Use the text on grace and free will to answer these questions.
1. At which numbered step does freedom of the will enter in?
2. What does God infuse into the individual believer in the third step?
3. At which council was the Roman Catholic view enunciated?

START Text for analysis

2. Preparation of the heart for the receiving of God’s grace. This step comes from the human side. This is the human response to God’s prevenient grace, which is drawing you to himself. This is the point at which freedom of the will enters in. The bestowal of God’s grace is not a unilateral process. It requires some sort of human response in return.

3. Justification. Here, in response to the human preparation of the heart, God infuses his grace into the individual believer. So in the first step we have God acting, then in the second step the human response, and now thirdly God again with his justifying grace.

4. Human beings are enabled to perform good works which God’s grace works in you. We are back again to the human response: filled with God’s grace – in the power of God’s grace – we are enabled to do good works.

5. The merit of the good works that you perform then win your salvation. So the final step in the process is eternal life which, through the merit of the good works that God’s grace has enabled you to perform, you find heaven.

So I think you can see that the Catholic view is a blend of both divine and human factors in salvation. From God’s side we have prevenient grace, his infusion of justifying grace, and his bestowal of eternal life; but from the human side we have the response of the heart to God’s prevenient grace and then the performance of good works through the power of God’s grace working in you that then merit the eternal life that God bestows.

Let’s now turn to an evaluation of these attempts to systematize the biblical data concerning freedom of the will. By way of review, we’ve seen that for the Reformers like Luther and Calvin there is no freedom of the will with respect to the reception of God’s grace or finding salvation. We are dead in sin, slaves to sin, bound in sin and darkness, and it is only by God’s grace that anyone can be saved. The initiative in salvation comes entirely from God’s side, and his grace is irresistible. He freely selects certain persons to be recipients of that grace and then irresistibly wins the consent of the creaturely will so as to achieve a person’s salvation. So freedom of the will is excluded.

By contrast, we saw that on the Roman Catholic view as enunciated at the Council of Trent both God and man play a role in the process of salvation. (1) First is God’s role in providing prevenient grace. Then (2) there is the preparation of the human heart as we respond to that prevenient grace of God. For those who respond affirmatively to God’s grace, then (3) God infuses justifying grace, so that they are now justified before God by his grace. (4) Through the inner grace of God empowering us and filling us, we are then enabled to perform good works which then merit salvation. The result is finally, (5) eternal life.

END Text for analysis
START Dataset records

Calculated properties

zinc-blende aluminum arsenide, Ca_Al by r2SCAN with HSE06 band edges + a polaron self-interaction correction (remark: may be too deep; a charge may not be stable; this method missed its lab check) => (0/1-) thermodynamic transition level above the valence band edge 0.63 eV, (0/1-) thermodynamic transition level below the conduction band edge 1.46 eV
single Ga atom on freestanding monolayer 1H-MoS₂ with an O_S substitutional defect in the upper face by r2SCAN+rVV10 (remark: not checked against measurements) => activation energy for passing through the sheet from above, starting from the landing site 5.32 eV, ΔE‡ for upward passage through the sheet, relative to the landing site on the lower face 4.88 eV
hexagonal ZnO (P63mc) with Br substituting for 6.25% of the O atoms (2.6×10²¹ cm⁻³), periodic array of neutral dopants, at the undoped r2SCAN lattice, no spin-orbit coupling by r²SCAN (remark: not checked against measurements) => ΔEV on doping (host-core aligned) 0.012 eV, spectral weight retained by the valence band edge 81 %, Br character of the VBM 0.8 %, conduction-band shift ΔEc relative to the undoped crystal, aligned at the host cores -0.023 eV, unfolded spectral weight of the conduction band minimum 92 %, projection of the CBM state onto Br 1.6 %
bare (100) face of TiN, reaction SiH3(nBu) → SiH2(nBu)* + H* (SiH3(nBu) = butylsilane), 1.16 nm² cell by r2SCAN+rVV10 (remark: not checked against measurements) => ΔE, separated reactants → adsorbed products -0.65 eV
H-containing amorphous SiBCN (8 at.% H, simulated as Si₂₈B₂₄N₅₄C₈H₁₀), one N2 molecule, at one cell's lowest site, centred 3.06 Å from the nearest atom of the undisturbed glass, closest contact N to H 2.64 Å by r2SCAN+rVV10 (remark: not checked against measurements; the glass is a bond-switching model; for the intact gas, which may also react with the glass) => E_sol (vs. free gas, < 0 if bound) -0.38 eV, zero-point vibrational energy (ZPVE) correction to the solution energy 0.02 eV
TiO₂ with a rutile-type crystal structure, (111) film strained 25% of the way to the lattice of RuO2, space group Imma, the ideal rutile cell's axes a ≤ b, single domain at 0 K and fixed strain by GGA-PBEsol (remark: the same calculation in r2SCAN+rVV10 missed its lab check; undoped rutile TiO2 comes out much too soft) => out-of-plane εr between E = −1 and +1 MV/cm 338, induced out-of-plane polarisation at a field of 1 MV/cm 29.83 μC cm⁻², ESD (1 MV/cm, field normal to film) 11.36 J/cm³
reaction Mo(N(CH3)2)4(g) + 4 H2(g) → Mo(s) + 2 N2(g) + 8 CH4(g) by ωB97M-V with measured sublimation enthalpies (remark: this method missed its lab check) => ΔH_rxn(298 K) -7.60 eV
hydroxylated hexagonal La2O3(0001), with 10.0 OH per nm², Zr atom (in C9H17N2Zr; bonded to 2 N and 5 C, and to 2 O of the surface) of the adsorbed product of the step O-H* + ZrCp(NMe2)3 → O-Zr(C5H5)(NMe2)2* + HNMe2, coverage 0.83 per nm² by r2SCAN on r2SCAN+rVV10 geometries (remark: one of several forms of this termination; the surface is metastable, as it has a lower form; the product may have lower forms) => ground-state Bader charge of Zr 2.41 e
boron nitride (F4̄3m, cubic), In_B, neutral, 1e20 defects/cm³, 300 K, relaxation-time approximation by PBEsol (partly with r2SCAN force constants) + T-matrix and Boltzmann transport (remark: the same calculation in r2SCAN missed its lab check; from a small supercell, whose images affect the defect strongly) => cut-off frequency below which phonon modes account for 50% of the lattice heat conduction 12 THz, phonon MFP at 50% thermal conductivity accumulation 85 nm
H_i near the a-Al₂O₃/a-InGaZnO₄ interface, 2.2 Å into the amorphous InGaZnO4 from interface 2, bonded to 1 O at charge +1, bonded to 1 In at charge -1, Fermi level at the VBM of amorphous InGaZnO4, against H2 molecules by r²SCAN (remark: one site in one model; not checked against measurements) => formation energy (q = +1) -2.22 eV, formation energy (q = -1) 2.72 eV
gas-phase dissociative electron attachment e⁻ + Fe(acac)2 → Fe(acac) + acac⁻, acac: acetylacetonato by r2SCAN-D4//ωB97X-D3(BJ) (remark: not checked against measurements; a ground state's spin is unsure) => thermodynamic energy threshold E_thr at 0 K 2.20 eV
copper (Fm3̄m, cubic), unsupported 0.62-nm-thick nanosheet with (111) faces, made, 3 atomic layers, with 9 O atoms/nm² adsorbed in an ordered layer on the top face by r²SCAN (remark: this method missed its lab check on elements' work functions; magnetic here, unlike the bulk, perhaps spuriously) => (Φ_top + Φ_bottom)/2 5.81 eV
a-InGaO (In:Ga = 1:5), O atom (bonded to 1 In and 2 Ga; 3.09 Å from the defect) at interstitial H (charge -1; as a hydroxyl; nearest metals Ga at 2.5 Å, Ga at 2.5 Å, Ga at 2.7 Å, Ga at 3.0 Å and Ga at 3.1 Å) by LAK on r2SCAN geometries (remark: such values missed their lab check; a learned potential made the glass; metals trap two of the electrons, and in HSE06 such forms are almost never as stable as charge +1; includes a lasting rearrangement of the glass) => C_Q (e²qQ/h) of ¹⁷O 4.60 MHz
alpha-quartz silica, Kᵢ, net spin 0 μB at charge +1 and 1 μB at charge 0 by DD-r2SCAN (remark: one charge is never the lowest (negative U); one vibration describes it poorly; from an extrapolated curve; such barriers missed their lab check, and real ones can be far lower) => classical electron-capture energy barrier from the crossing of the configuration-coordinate curves, initial charge +1 0.55 eV, Marcus barrier for electron capture in charge state +1 0.42 eV, Marcus barrier for hole capture in charge state 0 2.03 eV
amorphous phase of In-Ga-Zn-O with 5:1:6 cation stoichiometry, Zn atom (bonded to 4 O; 2.51 Å from the defect) at interstitial H (charge +1; as a hydroxyl; nearest metals Zn at 2.5 Å, In at 2.6 Å, In at 2.7 Å, In at 3.1 Å and Ga at 3.2 Å) by r²SCAN (remark: such values missed their lab check; a learned potential made the glass) => ⁶⁷Zn quadrupole coupling constant (C_Q) 26.6 MHz, quadrupole asymmetry parameter η 0.75
bond scission of adsorbed CH₃CCHC that gives CH₂CCHC* and H* on ruthenium (101̄5) by harmonic transition-state theory on r2SCAN+rVV10//rev-vdW-DF2 (remark: the same calculation in rev-vdW-DF2 missed its lab check on barriers) => 200 °C forward rate constant, log10(k/s⁻¹) 9.3, 300 °C forward rate constant, log10(k/s⁻¹) 9.8, 400 °C forward rate constant, log10(k/s⁻¹) 10.2, log10 of the reverse rate constant in s⁻¹ at 300 °C, per site at unit coverages 7.4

Simulation summary

Q: What does GGA-PBE give for a (0001) thin film of vanadium disilicide (VSi$_{2}$) (thickness ~8 Å, Ti replacing the outermost V atoms) (remark: doubtful)?
A: The work function is 3.58 eV.

Task: estimate the GGA-PBE result for a (100)-oriented surface of cobalt gold germanide CoAuGe$_{2}$ [Pmn2$_{1}$, No. 31] (5.5 Å thick film).
Answer: work function 4.51 eV

Task: estimate the GGA-PBEsol result for a (110)-oriented surface of titanium palladium silicide TiPdSi$_{2}$ [Pmc2$_{1}$, No. 26] (8.8 Å thick film).
Answer: work function 4.55 eV

In experiments on CoSi2 (Fm-3m), the work function is 4.62 eV (polycrystal).
Q: What does WC give for the (111) CaF2-type cobalt disilicide surface (9.2 Å thick film)?
A: The work function is 5.23 eV.

Q: What does GGA-PBE give for a (100)-oriented surface of zirconium silicon telluride (ZrSiTe) [P4/nmm, No. 129] (14.9 Å thick film)?
A: The work function is 4.17 eV.

When CoSi (P213) is measured, the work function is 4.87 eV (polycrystal).
Task: estimate the DFT-LDA result for the (110) CsCl-type cobalt monosilicide surface [Pm$\bar{3}$m, No. 221] (9.7 Å thick film) (remark: doubtful).
Answer: work function 5.05 eV

In the lab, Rh (Fm-3m) shows a work function of 4.98 eV (thermionic).
Q: What does DFT-LDA give for the (0001) hcp elemental rhodium surface (8.7 Å thick film)?
A: The work function is 5.52 eV.

Task: estimate the GGA-PBEsol result for the (101) ThCr2Si2-type Rh$_{2}$BaAs$_{2}$ surface (3.8 Å thick film).
Answer: work function 4.37 eV

Q: What does PW91 give for the (110) surface of AgCd [Pm-3m] (14.1 Å film)?
A: The work function is 4.14 eV.

Task: estimate the DFT-LDA result for a (11$\bar{2}$0) thin film of elemental bismuth (Bi) (roughly 12 angstroms thick).
Answer: work function 4.52 eV

Q: What does r2SCAN+D3(BJ) give for an atomically thin sheet of cadmium tin sulfide CdSnS$_{2}$ [R3m, No. 160] (thickness of 3 layers) (remark: doubtful)?
A: The work function is 4.45 eV.

Q: What does HSE give for the (010) SnSi$_{3}$CGe$_{3}$ surface [Cm, No. 8] (7.6 Å thick film) (remark: doubtful)?
A: The work function is 3.75 eV.

Task: estimate the GGA-PBE result for the (001) intermetallic Ni$_{3}$Sn$_{4}$ surface [C2/m, No. 12] (10.0 Å thick film).
Answer: work function 4.39 eV

Task: estimate the LDA+U result for a sheet of CuSnO2 [P4mm] (4 layers) (remark: doubtful).
Answer: work function 5.56 eV

Q: What does GGA-PBEsol give for the (100) surface of LaRhSi3 [I4mm] (4.3 Å film)?
A: The work function is 3.95 eV.

Q: What does GGA-PBE give for a (010) thin film of tin(IV) oxide (SnO$_{2}$) (thickness ~12 Å, Se replacing the outermost O atoms)?
A: The work function is 4.74 eV.

When BiFeO3 (R3c) is measured, the work function is 4.8 eV.
Task: estimate the GGA-PBEsol result for a (11$\bar{2}$0)-oriented surface of bismuth iron oxide (BiFeO$_{3}$) [R3c, No. 161] (10.9 Å thick film) (remark: not the ground state).
Answer: work function 4.79 eV

Task: estimate the r²SCAN result for the (11-20) surface of FeCoNi [P3m1] (6.2 Å film).
Answer: work function 4.22 eV

Task: estimate the GGA-PBEsol result for the (0001) intermetallic FeCo$_{2}$ surface [P$\bar{3}$m1, No. 164] (18.5 Å thick film).
Answer: work function 5.10 eV

Q: What does DFT-LDA give for the (001) marcasite iron ditelluride surface (9.7 Å thick film)?
A: The work function is 5.05 eV.

Q: What does GGA-PBEsol give for the (100) Hf$_{2}$CSi surface [Pmn2$_{1}$, No. 31] (9.6 Å thick film)?
A: The work function is 4.10 eV.

Task: estimate the GGA-PBEsol result for a (001) thin film of indium metal (In) (thickness ~13 Å, Zn replacing the outermost In atoms).
Answer: work function 3.96 eV

Q: What does GGA-PBE give for a (100)-oriented surface of titanium platinum silicide TiPtSi$_{2}$ [Pmn2$_{1}$, No. 31] (6.1 Å thick film)?
A: The work function is 4.56 eV.

Task: estimate the GGA-PBEsol result for the (10$\bar{1}$0) C14 Al$_{2}$Hf surface [P6$_{3}$/mmc, No. 194] (9.0 Å thick film).
Answer: work function 3.96 eV

Q: What does GGA-PBEsol give for the (100) NbTaAsP surface [Imm2, No. 44] (6.7 Å thick film)?
A: The work function is 4.81 eV.

Q: What does AM05 give for an atomically thin sheet of YCI?
A: The work function is 4.32 eV.

Task: estimate the GGA-PBEsol result for the (001) B20 rhodium monogermanide surface [P2$_{1}$3, No. 198] (9.7 Å thick film).
Answer: work function 4.57 eV

Q: What does GGA-PBEsol give for the (10$\bar{1}$0) Nb$_{2}$CN surface [R$\bar{3}$m, No. 166] (4.5 Å thick film)?
A: The work function is 4.26 eV.

Task: estimate the GGA-PBEsol result for a (001)-oriented surface of rhenium cobalt silicide ReCoSi$_{2}$ [P2$_{1}$, No. 4] (4.7 Å thick film).
Answer: work function 4.56 eV

Task: estimate the DFT-LDA result for the (010) intermetallic CaAg surface [Cmcm, No. 63] (11.4 Å thick film).
Answer: work function 1.88 eV

Q: What does r²SCAN give for the (11$\bar{2}$0) 1H-AlCaSi surface (8.4 Å thick film)?
A: The work function is 4.21 eV.

Task: estimate the GGA-PBEsol result for a (110) thin film of titanium tantalum silicide TiTaSi$_{4}$ (with a thickness of about 8 Å, orientation given in the ordered crystal's own axes).
Answer: work function 4.29 eV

Formula & System & Functional & Remark & Result \\
\hline
HNEt2 adsorbed on β-Si3N4(0001) with 6.0 NH2 and 6.0 NH per nm² & coverage 0.67 per nm², intact & rev-vdW-DF2//r2SCAN+rVV10 & not checked against measurements & adsorption energy (negative if bound) -0.44 eV \\
N(ads) on H-precovered Ru(0001) (fcc-site H, θ_H = 1 ML) & surface coverage 0.99 /nm² & r2SCAN+rVV10 & not checked against measurements; at best metastable, as a reacted form is lower in r2SCAN+rVV10; a bond of the surface opens & adsorption energy (negative if bound) -4.06 eV; adsorption energy (against half a free N2 molecule) 0.74 eV \\
GaMe3 adsorbed on chlorinated monoclinic HfO2(-111), with 2.3 terminal Cl and 6.9 bridging Cl per nm² & coverage 0.76 × 10¹⁴ cm⁻², molecular state & r2SCAN+rVV10 & not checked against measurements & adsorption energy (negative if bound) -0.51 eV \\
Ti(OMe)4 adsorbed on fluorinated α-Al2O3(0001), with 15.3 bridging F per nm² & coverage 0.73 × 10¹⁴ cm⁻², molecular state & rev-vdW-DF2//r2SCAN+rVV10 & not checked against measurements; counts from the monomer, though the vapour can be largely dimers & adsorption energy (negative if bound) -0.44 eV \\
XeF2 adsorbed on bare α-quartz SiO2(0001) with siloxane-bridge termination & coverage 0.70 × 10¹⁴ cm⁻², molecular state & r2SCAN+rVV10 & not checked against measurements & adsorption energy (negative if bound) -0.34 eV \\
SiMe2Cl2 adsorbed on bare Si(100), with buckled dimers (p(2×2)) & coverage 0.85 × 10¹⁴ cm⁻², molecular state & r2SCAN+rVV10 & this method missed its lab check; at best metastable, as a reacted form is lower in r2SCAN+rVV10 & adsorption energy (negative if bound) -0.60 eV \\
EtOH adsorbed on bare monoclinic WO3(001) & coverage 0.92 per nm², intact & ωB97M-V//r2SCAN+rVV10 & - & adsorption energy (negative if bound) -1.43 eV \\
SiMe3Cl adsorbed on bare Ge(100), with buckled dimers (p(2×2)) & coverage 0.78 per nm², intact & rev-vdW-DF2//r2SCAN+rVV10 & the same calculation in r2SCAN+rVV10 missed its lab check & adsorption energy (negative if bound) -0.51 eV \\
adsorbed Mo(C6H6)(CO)3 on Mo(110) & - & RPBE//rev-vdW-DF2 & the same calculation in rev-vdW-DF2 missed its lab check & adsorption energy (negative if bound) -2.67 eV; formation energy (against Mo(s), CH4(g), H2O(g) and H2(g)) 10.60 eV \\
CH3NCNCH3 adsorbed on Cl-precovered (5.4 nm⁻²) Si-terminated CoSi2(111) & cell cross-section 1.12 nm^2 & r2SCAN+rVV10//rev-vdW-DF2 & the same calculation in rev-vdW-DF2 missed its lab check on clean surfaces; the surface itself rearranges; the layer has a lower arrangement that the search missed & adsorption energy (negative if bound) -3.94 eV; change in adsorption energy from the clean surface (positive if weaker) -1.12 eV \\
HCHO on Si-terminated NbSi2(10-12) & - & RPBE//rev-vdW-DF2 & the same calculation in rev-vdW-DF2 missed its lab check; the surface itself rearranges & adsorption energy (negative if bound) -1.10 eV; formation energy (against CH4(g), H2O(g) and H2(g)) 1.27 eV \\
AlH2(N(CH3)2) on NiAl(110) terminated by both Al and Ni & - & RPBE//rev-vdW-DF2 & the same calculation in rev-vdW-DF2 missed its lab check & adsorption energy (negative if bound) -1.38 eV; formation energy (against Al(s), CH4(g), NH3(g) and H2(g)) 1.39 eV \\
iPrOH adsorbed on a free sheet of graphene & coverage 0.77 per nm², intact & r2SCAN+rVV10 & - & adsorption energy (negative if bound) -0.32 eV \\
SiH3(NMe2) adsorbed on AlN(0001), with NH2 on three in four of the top Al atoms and NH3 on the rest & coverage 1.00 × 10¹⁴ cm⁻², molecular state & rev-vdW-DF2//r2SCAN+rVV10 & not checked against measurements; the slab has an unscreened polarization field & adsorption energy (negative if bound) -0.46 eV \\
CpH adsorbed on Mo/N-terminated β-Mo2N(001) & - & r2SCAN+rVV10//rev-vdW-DF2 & the same calculation in rev-vdW-DF2 missed its lab check & adsorption energy (negative if bound) -2.99 eV; formation energy (against CH4(g) and H2(g)) 3.77 eV \\
SiH3(NMe2) adsorbed on bare rutile TiO2(110) & coverage 0.87 per nm², intact & RPBE-D3//r2SCAN+rVV10 & not checked against measurements; depends on the slab's thickness; at best metastable, as a reacted form is lower in r2SCAN+rVV10 & adsorption energy (negative if bound) -1.08 eV \\
HfCl4/fluorinated rutile-SnO2(110) (F_t 4.7 nm⁻², F_br 4.7 nm⁻²) & coverage 0.78 × 10¹⁴ cm⁻², molecular state & r2SCAN+rVV10 & not checked against measurements; partly dissociated, with a bond stretched by over 18%; depends on the slab's thickness; a bond of the surface opens & adsorption energy (negative if bound) -1.43 eV \\
AlMe2Cl adsorbed on bare monoclinic ZrO2(-111) & coverage 0.75 × 10¹⁴ cm⁻², molecular state & r2SCAN+rVV10 & not checked against measurements; counts from the monomer, though the vapour can be largely dimers & adsorption energy (negative if bound) -2.84 eV \\
SiH3F adsorbed on Si-terminated MnP-type RhSi(011) (axes b < a < c) & - & RPBE//rev-vdW-DF2 & the same calculation in rev-vdW-DF2 missed its lab check; some starts fell apart, so it may be short-lived & adsorption energy (negative if bound) -0.12 eV; formation energy (against HF(g), SiH4(g) and H2(g)) -1.10 eV \\
HfCp(NMe2)3 adsorbed on 4H-SiC(0001), with one OH on each top Si atom & coverage 1.02 × 10¹⁴ cm⁻², molecular state & HSE06-D3//r2SCAN+rVV10 & not checked against measurements; an idealized termination & adsorption energy (negative if bound) -0.80 eV \\
adsorbed SiHCl3 on an isolated S-deficient MoS2 monolayer, one out of every 16 upper-face S atoms being absent & coverage 0.72 × 10¹⁴ cm⁻², molecular state & ωB97M-V//r2SCAN+rVV10 & not checked against measurements & adsorption energy (negative if bound) -0.52 eV \\
TDMAHf/Ir(111) adsorption system (bare surface) & coverage 0.98 × 10¹⁴ cm⁻², molecular state & rev-vdW-DF2 & the same calculation in r2SCAN+rVV10 missed its lab check & adsorption energy (negative if bound) -3.41 eV \\
adsorbed SnCl4 on the NH-terminated TiN(111) surface, with NH groups occupying all of the next N positions & coverage 1.08 × 10¹⁴ cm⁻², molecular state & rev-vdW-DF2 & not checked against measurements; an idealized termination; at best metastable, as a reacted form is lower in r2SCAN+rVV10 & adsorption energy (negative if bound) -1.53 eV \\
BCl3 on clean Cu(111) & coverage 1.14 × 10¹⁴ cm⁻², molecular state & vdW-DF2 & the same calculation in r2SCAN+rVV10 missed its lab check & adsorption energy (negative if bound) -0.33 eV \\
MgNi3B2 (P6422), dilute O solute on B's site
functional: r2SCAN
remark: with a chemical potential of -0.82 eV for the replaced atom
E_sol relative to the pure solute element: -0.25 eV

antiperovskite BiMg₃N, Co substitutional on Mg (Co_Mg), defect formation energy minimized over growth conditions
functional: r2SCAN with HSE06 band edges
formation energy with the Fermi level at midgap: 1.57 eV

LaOS (Cmce), S monovacancy (V_S), defect formation energy minimized over growth conditions
functional: r2SCAN with HSE06 band edges
formation energy (charge 0, Fermi level at VBM): 0.68 eV
formation energy (charge -1, Fermi level at VBM): 2.33 eV
formation energy (charge -2, Fermi level at VBM): 4.20 eV

SrSnO3 (Imma)
functional: r2SCAN
formation energy per atom: -2.48 eV atom⁻¹

Cr₂Zr (I4₁/amd), (101) face, terminated by half a plane of Cr over Zr
functional: r2SCAN
work function Φ: 3.15 eV

AsMgPd₅ (P4/mmm), (112) face, terminated by 2 Pd over MgPdAs
functional: r2SCAN
specific surface energy: 1.33 J/m2

AlH₄Th₂ (I4/mcm), (101) face, terminated by H over H
functional: r2SCAN
work function Φ: 3.29 eV

SrV2O6 (C2/m), Mo on V's site
functional: r2SCAN with HSE06 band edges
remark: The perfect crystal gains by a distortion that a defect or a carrier set off in another calculation, so it is probably unstable at 0 K, and these numbers are for the undistorted form
no. of unpaired electrons for defect charge +1: 0.00
no. of unpaired electrons for defect charge 0: 1

Ag₃AuSe₂ (I4₁32), Sr substitutional on Ag (Sr_Ag)
functional: r2SCAN with HSE06 band edges
(+/0) defect level above the top of the valence band: 0.88 eV
(+/0) defect level below the bottom of the conduction band: 0.01 eV

CdCl2-type Cl₂Ni (R-3m), interstitial Ni (Niᵢ) diffusion, ion charge: 2, path: the easiest
functional: r2SCAN+U+rVV10 on a learned potential's paths
Em: 1.39 eV

CoₓMg₁₋ₓCrO₄ (x = 0.25) (Cmcm), disordered solid solution
functional: r2SCAN+U
average volume per atom: 12.0 Å³/atom

Co₂InY₂ (Cmmm), (010) face, terminated by Y over Co and, on the other side, terminated by In over Y
functional: r2SCAN
mean surface energy γ: 1.14 J/m2
mean tensile surface stress τ (in-plane average): 0.7 N/m

MoO₇Sc₃ (C222₁), neutral Mo monovacancy (V_Mo), Mo-rich chemical potentials
functional: r2SCAN+U
remark: Another defect let the crystal relax to a form that is 12 meV per atom lower, so the crystal is unstable at 0 K
E_form: 4.89 eV

GePRb₃Se₇ (P-1), Br substitutional on Se (Br_Se), site multiplicity 2, Wyckoff letter i, coordinates 0.47, 0.48, 0.7
functional: HSE06
(+/0) defect level above the top of the valence band: 1.18 eV
(+/0) defect level below the bottom of the conduction band: 1.32 eV
(0/−) defect level above the top of the valence band: 1.28 eV
(0/−) defect level below the bottom of the conduction band: 1.22 eV

NaCl-type HRh, (100) face, terminated by HRh over HRh
functional: r2SCAN
mean in-plane tensile surface stress: 4.2 N/m

SrCa4P8 (C2/m), interstitial H, in the growth that favours it most
functional: r2SCAN with HSE06 band edges
remark: further charges may be stable
formation energy (charge +1, Fermi level at VBM): 0.19 eV
formation energy (charge -1, Fermi level at VBM): 2.91 eV

AlV2O4 (I41/amd), (110) surface, ending in V2O4 over Al
functional: r2SCAN
work function Φ: 4.03 eV

Bi₂O₁₃P₄ (C2/c), La substitutional on Bi (La_Bi), defect formation energy minimized over growth conditions
functional: r2SCAN with HSE06 band edges
remark: further charges may be stable
formation energy (charge +1, Fermi level at VBM): -1.04 eV
formation energy (charge 0, Fermi level at VBM): 0.04 eV

BaMg₂P₂ (P-3m1), (0001) face, terminated by Mg over P
functional: r2SCAN+rVV10
calculated surface band gap: 1.45 eV

Mo₂O₉Zn₃ (P2₁/m), (100) face, terminated by 2 O over O, Zn and Mo, from the bulk band edges
functional: r2SCAN
VBM depth below vacuum: 7.22 eV

CaGa₂Se₄ (I422), Ga antisite on the Se site (Ga_Se)
functional: r2SCAN+rVV10 with HSE06 band edges
remark: further charges may be stable
(0/−) defect level above the top of the valence band: 1.75 eV
(0/−) defect level below the bottom of the conduction band: 0.88 eV

Nd₂Te₃ (Pnma), (100) face, terminated by Te over Nd and Te
functional: r2SCAN+rVV10
remark: 4f levels left out
calculated surface band gap: 0.14 eV

AgNa₃O₂ (Ibam), Ag self-interstitial (Agᵢ)
functional: r2SCAN with HSE06 band edges
remark: further charges may be stable
no. of unpaired electrons for defect charge +1: 0.00
no. of unpaired electrons for defect charge 0: 1

HfO₄Zr (Pc), Al-Ga pair (Al_Hf–Ga_Hf), modeled as an ordered alloy
functional: HSE06
remark: the host may rearrange around Al_Hf–Ga_Hf(0)
metastable (0/−) defect level above the top of the valence band: 2.03 eV
metastable (0/−) defect level below the bottom of the conduction band: 3.55 eV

END Dataset records

§ Answer
1. Freedom of the will enters in at step 2, the preparation of the heart for the receiving of God's grace.
2. God infuses his grace into the individual believer.
3. The Roman Catholic view was enunciated at the Council of Trent.